A lush, warm, tropical scene from the McKee Botanical Gardens in Vero Beach, Florida

The Warmth of Jungleland


First of all, I’d like to apologize for not posting lately. Between various photo assignments and personal commitments, I’ve found that time is on the short side. I look at this as a positive thing. Not having enough hours in the day to accomplish all your goals may be the sign of a rich life, and for that, I’m grateful.

That said…  I need warmth!

Like many of us in the northern hemisphere, I’m growing weary of all the snow and cold temperatures. Some of my buds have it worse, digging out from almost two feet of snow yesterday. Again, I can’t complain because here in the south, things come to a standstill when just a few snowflakes fly, but we’ve already gotten more snow than I can remember for this time of year. Judging from the rate that the grocery stores sell out of bread, milk, and eggs, I can only conclude that when it snows, people make a lot of French Toast. (Just remember to use real maple syrup. That other… stuff is loaded with high fructose corn syrup.)

At this point, I’d like nothing more than to hop in the car and take a slow road trip to Florida.

Since I can’t right now, I figured I’d keep warm by processing a nice, sunny, tropical image.

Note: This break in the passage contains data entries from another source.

- an O vacancy near the interface of amorphous Al2O3 on β-Ga2O3(-201)

They can include metastable forms and reference structures, such as a clean host or a free molecule. Learned potentials proposed many of the starting structures, and made any amorphous part.

A periodic cell (Al48Ga60O161, charge +2), relaxed in r2SCAN:
269
Lattice="10.5862 0 0 0.3246 10.5813 0 0 0 25.3893" pbc="T T T"
Al 0.46 9.925 0.035
Ga 5.971 8.675 0.134
Ga 3.68 6.652 0.217
Ga 7.833 0.136 0.43
Ga 9.882 2.249 0.354
Ga 1.691 4.227 0.447
O 3.381 4.85 0.82
O 5.448 6.939 0.793
O 7.606 9.069 1.045
O 0.987 2.665 1.096
O 0.397 5.506 1.082
O 4.765 9.945 1.107
O 9.593 0.463 1.187
O 3.885 1.903 1.239
O 6.213 4.008 1.156
O 8.388 6.127 1.172
O 6.656 1.425 1.266
O 2.615 7.685 1.288
O 10.489 8.485 1.318
O 1.851 10.423 1.318
O 8.829 3.377 1.425
Ga 6.468 5.879 2.015
Ga 4.35 3.755 2.077
Ga 2.086 1.594 2.231
Ga 1.044 7.178 2.241
Ga 8.697 8.018 2.191
Ga 3.219 9.27 2.163
Ga 5.08 0.785 2.412
Ga 7.282 2.891 2.476
Ga 9.393 4.938 2.481
Ga 10.849 10.107 2.634
O 4.952 5.3 3.125
O 2.779 3.202 3.167
O 7.132 7.352 3.166
O 3.33 0.381 3.299
O 5.519 2.518 3.332
O 9.905 6.709 3.267
O 7.678 4.628 3.364
O 2.078 6.033 3.435
O 4.294 8.193 3.427
O 1.5 8.828 3.411
O 0.639 1.068 3.5
O 9.27 9.438 3.473
O 6.461 10.259 3.525
O 8.327 1.766 3.618
O 10.526 3.93 3.592
Ga 3.797 6.493 3.932
Ga 5.999 8.533 4.007
Ga 10.018 2.258 4.146
Ga 1.672 4.353 4.054
Ga 7.804 0.098 4.158
Ga 3.216 0.528 5.144
Ga 9.775 6.884 5.128
Ga 5.405 2.646 5.179
Ga 7.581 4.765 5.202
Ga 1.405 8.959 5.241
O 4.909 0.97 5.745
O 7.087 3.089 5.786
O 9.276 5.218 5.757
O 0.861 7.293 5.767
O 3.083 9.449 5.774
O 4.256 3.841 5.938
O 1.513 4.496 5.928
O 6.439 5.972 5.936
O 3.691 6.613 5.853
O 5.891 8.72 5.904
O 7.707 0.262 6.011
O 2.08 1.719 5.957
O 9.883 2.388 6.006
O 8.638 8.055 5.97
O 10.819 10.165 6.001
Ga 2.696 3.263 6.937
Ga 4.878 5.397 6.905
Ga 1.934 6.232 6.931
Ga 7.081 7.488 6.948
Ga 4.136 8.356 6.919
Ga 0.528 1.141 6.974
Ga 8.133 2.024 7.021
Ga 10.312 4.141 6.975
Ga 9.258 9.593 6.985
Ga 6.285 10.483 6.97
O 9.336 0.775 8.032
O 6.572 1.444 8.044
O 0.942 2.908 7.981
O 3.142 5.033 7.966
O 0.392 5.644 8.023
O 5.317 7.138 7.963
O 2.578 7.767 7.961
O 7.492 9.237 8.012
O 4.764 9.886 8.007
O 8.769 3.556 8.055
O 1.566 0.079 8.223
O 3.718 2.213 8.197
O 5.915 4.365 8.207
O 8.102 6.433 8.24
O 10.287 8.538 8.246
Ga 3.272 0.514 8.719
Ga 5.403 2.687 8.694
Ga 1.422 8.957 8.719
Ga 7.609 4.759 8.798
Ga 9.812 6.845 8.755
Ga 0.817 3.068 9.82
Ga 3.011 5.191 9.814
Ga 5.223 7.277 9.808
Ga 9.261 0.889 9.883
Ga 7.425 9.352 9.859
O 0.366 1.377 10.393
O 2.507 3.52 10.393
O 4.691 5.634 10.438
O 6.904 7.69 10.446
O 9.088 9.807 10.478
O 3.212 0.664 10.599
O 5.291 2.833 10.585
O 1.861 6.373 10.641
O 9.699 6.978 10.646
O 4.103 8.467 10.643
O 1.327 9.093 10.591
O 10.254 4.201 10.705
O 7.505 4.85 10.685
O 8.109 2.027 10.776
O 6.351 10.562 10.766
Ga 1.457 0.292 11.519
Ga 6.424 1.666 11.539
Ga 3.549 2.463 11.609
Ga 7.942 6.577 11.639
Ga 2.517 7.894 11.615
Ga 10.176 8.72 11.616
Ga 4.722 10.001 11.646
Ga 5.729 4.578 11.673
Ga 0.304 5.787 11.658
Ga 8.744 3.587 11.75
O 2.038 1.855 12.607
O 4.178 3.982 12.649
O 2.944 9.639 12.625
O 10.815 10.258 12.551
O 4.807 1.195 12.684
O 6.961 3.248 12.731
O 6.368 6.08 12.714
O 8.614 8.151 12.65
O 9.139 5.393 12.766
O 0.699 7.558 12.788
O 9.842 2.498 12.947
O 1.366 4.781 12.852
O 5.761 8.914 12.904
O 3.465 6.893 12.955
Ga 0.928 3.124 13.361
Ga 3.039 5.186 13.463
Ga 5.156 7.26 13.452
Ga 7.415 8.927 13.65
Ga 10.122 0.87 13.799
Al 2.762 9.778 14.377
Al 4.658 1.216 14.491
Al 6.91 3.349 14.538
Al 9.136 5.519 14.576
Al 0.529 7.682 14.614
O 1.228 0.427 14.885
O 6.32 1.699 14.908
O 4.397 10.178 14.929
O 8.552 3.908 15.055
O 10.756 6.006 15.114
O 9.028 0.895 15.223
O 0.739 2.99 15.213
O 5.677 4.504 15.191
O 2.1 8.346 15.172
O 3.527 2.335 15.321
O 2.902 5.087 15.267
O 7.971 6.726 15.262
O 5.333 7.378 15.308
O 7.253 9.502 15.319
O 9.916 8.759 15.474
Al 6.41 6.044 15.905
Al 1.846 1.777 15.974
Al 4.056 3.909 16.099
Al 7.234 0.716 16.162
Al 5.494 9.055 16.204
Al 9.61 2.825 16.251
Al 1.346 5.18 16.447
Al 10.253 10.33 16.432
Al 8.408 8.215 16.495
O 5.586 0.16 17.028
O 7.905 2.33 16.977
Al 2.285 8.358 16.991
O 0.051 1.408 17.107
O 10.453 4.209 17.203
O 1.46 6.816 17.329
O 3.908 9.073 17.261
O 8.632 10.249 17.33
O 2.62 4.168 17.41
O 6.931 5.258 17.38
O 6.712 8.098 17.366
O 1.006 9.549 17.439
O 2.568 1.055 17.484
O 5.069 3.531 17.655
O 9.276 7.156 17.73
Al 4.053 0.168 17.919
Al 6.939 3.406 18.09
Al 1.057 0.515 18.302
Al 8.185 5.909 18.409
Al 3.775 4.117 18.723
Al 0.314 7.372 18.742
Al 7.728 0.505 18.939
Al 10.199 4.085 18.945
O 8.439 4.215 18.987
O 6.589 1.897 19.144
Al 6.586 8.24 19.159
O 10.681 5.719 19.58
O 2.067 7.893 19.598
O 4.334 0.44 19.657
O 4.139 5.559 19.653
O 7.449 6.777 19.749
O 4.879 8.334 19.71
O 0.464 2.837 19.838
O 7.502 9.597 19.767
O 9.128 0.672 19.913
O 10.274 8.572 19.92
O 1.156 0.165 19.951
O 3.458 2.922 19.981
Al 3.57 7.168 20.129
Al 5.181 2.065 20.284
Al 1.924 3.049 20.833
Al 4.391 9.71 20.805
Al 10.517 1.252 20.933
O 5.791 3.709 20.947
Al 1.211 9.093 20.857
Al 9.046 9.566 20.918
Al 5.004 5.286 21.342
Al 0.304 5.796 21.339
Al 7.963 6.471 21.433
O 1.644 4.635 21.678
O 9.22 5.212 21.846
O 4.063 6.844 21.803
O 2.892 9.405 21.763
O 8.637 8.005 21.948
O 10.592 10.212 21.928
O 5.387 1.456 21.965
O 1.557 1.8 21.96
O 0.893 7.31 21.999
O 6.379 6.219 22.094
O 5.525 9.3 22.086
O 9.489 2.189 22.242
O 8.134 10.534 22.328
Al 6.146 0.05 22.755
Al 5.594 3.117 22.764
O 4.268 4.378 22.752
Al 5.463 7.627 22.842
Al 8.88 3.71 22.913
Al 9.246 0.634 23.239
Al 2.635 4.739 23.181
O 7.179 3.682 23.485
Al 3.089 9.391 23.562
Al 1.73 1.7 23.689
Al 0.97 7.355 23.74
Al 8.616 8.268 23.704
O 6.904 7.948 24
O 3.047 0.511 24.1
O 2.053 3.386 24.159
O 2.178 6.113 24.218
O 9.859 7.019 24.247
O 4.249 8.136 24.192
O 1.513 8.937 24.265
O 0.229 1.011 24.366
O 5.26 2.398 24.405
O 9.747 4.125 24.418
O 9.405 9.712 24.415
O 6.189 10.482 24.507
O 8.257 1.66 24.682
Al 4.479 0.953 25.147
Al 6.807 2.861 25.145
Al 9.579 5.637 25.307

A periodic cell (Al48Ga60O161, charge -1, net moment 1 μB), relaxed in r2SCAN:
269
Lattice="10.5862 0 0 0.3246 10.5813 0 0 0 25.3893" pbc="T T T"
Al 0.464 9.931 0.031
Ga 5.972 8.681 0.123
Ga 3.682 6.654 0.22
Ga 9.88 2.25 0.349
Ga 7.832 0.144 0.419
Ga 1.693 4.231 0.449
O 3.384 4.851 0.811
O 5.453 6.94 0.775
O 7.61 9.073 1.026
O 0.987 2.663 1.079
O 0.405 5.514 1.064
O 4.767 9.952 1.094
O 9.594 0.467 1.174
O 3.884 1.907 1.234
O 6.209 4.017 1.154
O 8.393 6.133 1.157
O 6.656 1.434 1.254
O 2.611 7.694 1.276
O 10.493 8.493 1.304
O 1.85 10.427 1.31
O 8.811 3.385 1.397
Ga 6.46 5.883 2.021
Ga 4.345 3.759 2.087
Ga 2.08 1.598 2.234
Ga 1.044 7.186 2.248
Ga 8.693 8.023 2.188
Ga 3.217 9.273 2.169
Ga 5.071 0.789 2.421
Ga 7.274 2.896 2.483
Ga 9.384 4.945 2.479
Ga 10.846 10.11 2.633
O 4.942 5.308 3.121
O 7.124 7.359 3.149
O 2.764 3.211 3.153
O 3.32 0.381 3.296
O 5.509 2.522 3.33
O 9.9 6.715 3.257
O 7.67 4.635 3.356
O 2.079 6.029 3.423
O 4.293 8.185 3.414
O 1.496 8.83 3.408
O 0.631 1.076 3.485
O 9.261 9.446 3.452
O 6.461 10.251 3.506
O 8.332 1.761 3.595
O 10.527 3.924 3.565
Ga 3.791 6.493 3.965
Ga 5.992 8.53 4.026
Ga 1.665 4.357 4.076
Ga 7.797 0.098 4.167
Ga 10.014 2.262 4.161
Ga 9.757 6.884 5.136
Ga 3.197 0.525 5.159
Ga 5.382 2.65 5.193
Ga 7.562 4.772 5.21
Ga 1.387 8.956 5.253
O 4.9 0.96 5.723
O 9.269 5.207 5.735
O 0.854 7.28 5.749
O 7.079 3.083 5.757
O 3.073 9.436 5.76
O 4.226 3.846 5.938
O 1.492 4.492 5.941
O 6.412 5.974 5.938
O 3.668 6.612 5.872
O 5.868 8.719 5.91
O 7.691 0.263 6.007
O 2.058 1.72 5.96
O 9.869 2.39 6.008
O 8.613 8.061 5.956
O 10.797 10.169 5.988
Ga 4.856 5.391 6.937
Ga 0.51 1.134 6.993
Ga 8.11 2.029 7.025
Ga 2.678 3.256 6.97
Ga 10.289 4.145 6.999
Ga 1.904 6.236 6.966
Ga 7.06 7.491 6.965
Ga 4.105 8.359 6.954
Ga 9.241 9.588 6.997
Ga 6.259 10.485 6.984
O 9.32 0.775 8.02
O 6.549 1.448 8.023
O 0.919 2.899 7.998
O 8.737 3.566 8.041
O 3.113 5.024 7.988
O 0.359 5.656 8.026
O 5.288 7.131 7.979
O 2.538 7.778 7.978
O 7.469 9.234 8.005
O 4.728 9.893 8.008
O 1.547 0.066 8.233
O 3.713 2.193 8.207
O 5.899 4.338 8.208
O 8.091 6.426 8.229
O 10.275 8.528 8.243
Ga 3.244 0.509 8.783
Ga 5.394 2.666 8.763
Ga 7.582 4.765 8.823
Ga 9.787 6.847 8.812
Ga 1.392 8.96 8.792
Ga 5.184 7.264 9.841
Ga 9.215 0.894 9.873
Ga 0.788 3.041 9.853
Ga 2.984 5.158 9.853
Ga 7.373 9.354 9.865
O 0.32 1.354 10.422
O 2.486 3.476 10.407
O 4.675 5.6 10.435
O 6.874 7.682 10.436
O 9.051 9.805 10.455
O 5.274 2.802 10.634
O 4.037 8.449 10.647
O 5.928 0 10.68
O 3.152 0.646 10.651
O 8.039 2.061 10.695
O 10.215 4.216 10.663
O 7.472 4.875 10.698
O 1.842 6.332 10.694
O 9.681 6.977 10.684
O 1.275 9.086 10.658
Ga 6.425 1.602 11.606
Ga 1.34 0.275 11.663
Ga 3.508 2.428 11.663
Ga 8.675 3.642 11.69
Ga 5.69 4.563 11.71
Ga 0.27 5.749 11.702
Ga 7.904 6.649 11.74
Ga 2.48 7.87 11.679
Ga 10.107 8.723 11.7
Ga 4.667 9.986 11.653
O 4.776 1.197 12.725
O 1.986 1.803 12.659
O 6.91 3.267 12.743
O 4.125 3.968 12.665
O 6.337 6.075 12.724
O 8.534 8.19 12.684
O 2.893 9.615 12.686
O 10.691 10.292 12.652
O 9.121 5.403 12.794
O 0.707 7.522 12.806
O 9.638 2.49 12.863
O 1.284 4.644 12.877
O 5.777 8.99 12.858
O 3.506 6.862 12.965
Ga 8.977 0.775 13.298
Ga 0.755 2.949 13.388
Ga 7.506 9.583 13.357
Ga 2.96 5.163 13.457
Ga 5.218 7.341 13.458
Al 4.682 1.209 14.53
Al 6.896 3.374 14.542
Al 2.799 9.731 14.451
Al 9.146 5.495 14.612
Al 0.572 7.641 14.612
O 4.455 10.157 14.945
O 6.331 1.732 14.97
O 8.545 3.876 15.083
O 0.194 5.975 15.129
O 1.308 0.245 15.161
O 9.081 0.988 15.186
O 0.738 2.916 15.224
O 5.673 4.517 15.214
O 2.174 8.233 15.17
O 2.885 5.055 15.271
O 8.021 6.673 15.329
O 5.344 7.383 15.315
O 7.278 9.506 15.252
O 3.542 2.309 15.362
O 9.999 8.756 15.404
Al 6.434 6.071 15.912
Al 1.862 1.722 16.012
Al 7.332 0.66 16.115
Al 4.065 3.902 16.097
Al 5.586 9.064 16.15
Al 9.642 2.716 16.198
Al 10.513 10.364 16.15
Al 1.36 5.153 16.444
Al 8.461 8.304 16.411
Al 2.351 8.308 16.973
O 5.648 0.143 17.059
O 0.11 1.374 17.126
O 7.97 2.256 17.072
O 10.479 4.173 17.184
O 8.732 10.2 17.248
O 6.757 8.093 17.338
O 3.958 9.051 17.258
O 2.647 4.164 17.43
O 6.919 5.254 17.397
O 1.514 6.779 17.351
O 1.044 9.452 17.456
O 2.608 1.039 17.551
O 5.094 3.511 17.667
O 9.313 7.194 17.7
Al 4.098 0.141 17.913
Al 6.974 3.405 18.092
Al 1.078 0.423 18.283
Al 8.206 5.949 18.355
Al 3.809 4.109 18.723
Al 0.326 7.426 18.682
Al 7.798 0.542 18.813
Al 10.216 4.106 18.914
O 8.462 4.26 18.983
Al 6.631 8.277 19.108
O 6.625 1.915 19.174
O 10.708 5.747 19.554
O 2.108 7.909 19.623
O 4.369 0.44 19.665
O 4.172 5.557 19.658
O 7.483 6.81 19.719
O 4.926 8.338 19.709
O 7.544 9.639 19.709
O 9.145 0.692 19.889
O 0.463 2.876 19.861
O 10.3 8.585 19.921
O 1.168 0.172 19.955
O 3.486 2.935 20.004
Al 3.611 7.174 20.11
Al 5.214 2.062 20.279
Al 1.937 3.067 20.823
Al 4.414 9.71 20.794
Al 10.528 1.275 20.902
Al 1.231 9.102 20.85
Al 9.055 9.608 20.866
O 5.814 3.717 20.97
Al 5.03 5.295 21.339
Al 0.328 5.82 21.302
Al 7.988 6.497 21.392
O 1.666 4.658 21.671
O 9.241 5.238 21.831
O 4.091 6.859 21.795
O 2.916 9.426 21.768
O 8.644 8.034 21.926
O 10.601 10.239 21.918
O 5.394 1.471 21.976
O 1.573 1.821 21.957
O 0.905 7.325 21.998
O 6.409 6.236 22.073
O 5.551 9.313 22.077
O 9.497 2.21 22.234
O 8.145 10.555 22.313
Al 6.162 0.066 22.745
Al 5.609 3.131 22.766
O 4.29 4.406 22.765
Al 5.485 7.641 22.826
Al 8.892 3.735 22.895
Al 9.261 0.646 23.217
Al 2.649 4.754 23.175
O 7.195 3.699 23.489
Al 3.104 9.408 23.56
Al 1.739 1.715 23.682
Al 0.98 7.367 23.733
Al 8.628 8.284 23.678
O 6.918 7.958 23.989
O 3.058 0.528 24.1
O 2.063 3.401 24.152
O 2.195 6.132 24.207
O 9.867 7.034 24.236
O 4.27 8.159 24.18
O 1.526 8.95 24.257
O 0.239 1.021 24.355
O 5.276 2.413 24.408
O 9.758 4.146 24.399
O 9.415 9.722 24.398
O 6.202 10.493 24.497
O 8.264 1.665 24.669
Al 4.494 0.965 25.15
Al 6.825 2.876 25.153
Al 9.588 5.651 25.297

A periodic cell (Al48Ga60O161, charge +1, net moment 1 μB), relaxed in r2SCAN:
269
Lattice="10.5862 0 0 0.3246 10.5813 0 0 0 25.3893" pbc="T T T"
Al 0.465 9.93 0.035
Ga 5.972 8.678 0.135
Ga 3.681 6.653 0.218
Ga 7.834 0.139 0.428
Ga 9.884 2.25 0.357
Ga 1.692 4.231 0.445
O 3.382 4.85 0.82
O 5.45 6.937 0.789
O 7.609 9.071 1.043
O 0.99 2.667 1.091
O 0.402 5.512 1.079
O 4.767 9.943 1.109
O 9.597 0.464 1.185
O 3.886 1.903 1.24
O 6.209 4.011 1.163
O 8.391 6.13 1.169
O 6.656 1.426 1.268
O 2.615 7.685 1.288
O 10.493 8.486 1.316
O 1.855 10.421 1.316
O 8.818 3.379 1.414
Ga 6.461 5.877 2.021
Ga 4.346 3.753 2.083
Ga 2.085 1.591 2.231
Ga 1.045 7.175 2.244
Ga 8.696 8.016 2.191
Ga 3.22 9.266 2.168
Ga 5.078 0.78 2.417
Ga 7.276 2.888 2.483
Ga 9.387 4.938 2.48
Ga 10.85 10.101 2.634
O 4.946 5.298 3.13
O 2.774 3.199 3.162
O 7.128 7.35 3.163
O 3.328 0.373 3.301
O 5.513 2.511 3.336
O 9.902 6.706 3.264
O 7.673 4.626 3.361
O 2.077 6.023 3.431
O 4.294 8.181 3.428
O 1.501 8.822 3.41
O 0.638 1.065 3.49
O 9.268 9.435 3.465
O 6.461 10.246 3.52
O 8.33 1.756 3.606
O 10.527 3.92 3.574
Ga 3.791 6.485 3.949
Ga 5.995 8.524 4.019
Ga 10.018 2.252 4.143
Ga 1.668 4.345 4.061
Ga 7.802 0.09 4.158
Ga 9.768 6.87 5.131
Ga 3.215 0.504 5.154
Ga 5.394 2.629 5.189
Ga 7.571 4.756 5.205
Ga 1.401 8.94 5.247
O 4.91 0.945 5.737
O 9.274 5.197 5.735
O 7.085 3.071 5.763
O 0.861 7.27 5.753
O 3.082 9.422 5.769
O 4.239 3.822 5.937
O 1.508 4.47 5.927
O 6.423 5.955 5.941
O 3.676 6.594 5.864
O 5.879 8.703 5.911
O 7.702 0.246 6.005
O 2.078 1.698 5.954
O 9.884 2.371 5.994
O 8.625 8.044 5.957
O 10.814 10.151 5.987
Ga 4.864 5.371 6.923
Ga 1.923 6.215 6.943
Ga 4.119 8.34 6.946
Ga 0.529 1.116 6.975
Ga 8.124 2.006 7.006
Ga 2.693 3.232 6.956
Ga 10.309 4.12 6.969
Ga 7.069 7.478 6.956
Ga 9.252 9.575 6.984
Ga 6.273 10.465 6.986
O 9.339 0.758 8.006
O 6.567 1.425 8.026
O 0.936 2.875 7.978
O 8.755 3.541 8.017
O 3.122 5.001 7.973
O 0.379 5.631 7.998
O 5.293 7.11 7.971
O 2.557 7.755 7.977
O 7.484 9.219 8.01
O 4.745 9.868 8.016
O 1.565 0.055 8.23
O 3.723 2.171 8.208
O 5.901 4.316 8.197
O 8.104 6.408 8.205
O 10.29 8.518 8.227
Ga 5.405 2.643 8.745
Ga 3.263 0.486 8.786
Ga 7.594 4.741 8.765
Ga 9.808 6.827 8.754
Ga 1.407 8.947 8.761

It didn’t really work; it’s like trying to warm yourself by watching a video of a burning log in a fireplace.

This image is from the McKee Botanical Gardens in Vero Beach, Florida. It’s a beautiful place, with old wooden buildings, lush landscapes, and incredible flowers. If you ever visit bring your tripod, an array of lenses, a snack, and plan to spend several hours strolling around this wonderful property.

Sending lots of warm thoughts your way!